Python's popularity and convenience for data processing workloads makes it an obvious candidate for a desired API. Previous APIs, such as the Scala API wayang-api-scala-java benefited from the interoperability of Java and Scala that allows to reuse objects from other languages to provide new interfaces. Accessing JVM objects in Python is possible through several libraries, but in doing so, future APIs in other programming languages would need similar libraries and implementations in order to exist. As a contrast to that, providing an API within Apache Wayang that receives input plans from any source and executes them within allows to create plans and submit them in any programming language. The following figure shows the architecture of pywayang:


pywayang stack

The Python API allows users to specify WayangPlans with UDFs in Python. pywayang then serializes the UDFs and constructs the WayangPlan in JSON format, preparing it to be sent to Apache Wayang's JSON API. When receiving a valid JSON plan, the JSON API uses the optimizer to construct an execution plan. However, since UDFs are defined in Python and thus need to be executed in Python as well, an operators function needs to be wrapped into a WrappedPythonFunction:

val mapOperator = new MapPartitionsOperator[Input, Output](
new MapPartitionsDescriptor[Input, Output](
new WrappedPythonFunction[Input, Output](
ByteString.copyFromUtf8(udf)
),
classOf[Input],
classOf[Output],
)
)

This wrapped functional descriptor allows to handle execution of UDFs in Python through a socket connection with the pywayang worker. Input data is sourced from the platform chosen by the optimizer and Apache Wayang handles routing the output data to the next operator.
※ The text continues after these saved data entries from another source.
At the ML-r2SCAN level, amorphous Sc89B11 (remark: a learned potential made the glass) shows a ρ of 3.12 g/cm^3. According to ML-r2SCAN, melt-quenched amorphous Co72Ta10P18 (at.%) (remark: a learned potential made the glass) has a ρ of 9.59 g/cm^3.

K2La4NpO10 (space group Fm-3m, No. 225), antisite K on the Np sublattice; ML-hybrid DFT (HSE06) (remark: further charges may be stable); acceptor level (0/−) above Ev 1.24 eV
silicon monoarsenide (space group C2/m, No. 12), Se at the As position; ML-r2SCAN+rVV10 with HSE06 band edges (remark: further charges may be stable); acceptor level (0/−) above Ev 1.34 eV
Cu2CdSiSeS3 (space group Cm, No. 8), S vacancy; ML-DD-RSH-CAM (remark: further charges may be stable); acceptor level (0/−) above Ev 2.43 eV
LiCuCO3 (space group P21/c, No. 14), F at the O position; ML-r2SCAN with HSE06 band edges (remark: further charges may be stable); acceptor level (0/−) above Ev 1.33 eV
ZnGe3As2P14 (space group I-42d, No. 122), O at the As position; ML-r2SCAN with HSE06 band edges (remark: further charges may be stable); acceptor level (0/−) above Ev 0.86 eV
Sr2CoTaO6 (space group Fm-3m, No. 225), N at the O position; ML-r2SCAN with HSE06 band edges (remark: further charges may be stable); acceptor level (0/−) above Ev 2.03 eV
AgMg2AlTe4 (space group I-42m, No. 121), Li at the Mg position; ML-r2SCAN+rVV10 with HSE06 band edges (remark: further charges may be stable); acceptor level (0/−) above Ev 0.36 eV
NbPO4 (space group C2/c, No. 15), C at the O position; ML-hybrid DFT (HSE06) (remark: further charges may be stable); acceptor level (0/−) above Ev 1.06 eV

A new API in any programming languages would have to specify two things:

  • A way to create plans that conform to a JSON format specified in the Wayang JSON API.
  • A worker that handles encoding and decoding of user defined functions (UDFs), as they need to be executed on iterables in their respective language. After that, the API can be added as a module in Wayang, so that operators will be wrapped and UDFs can be executed in the desired programming language.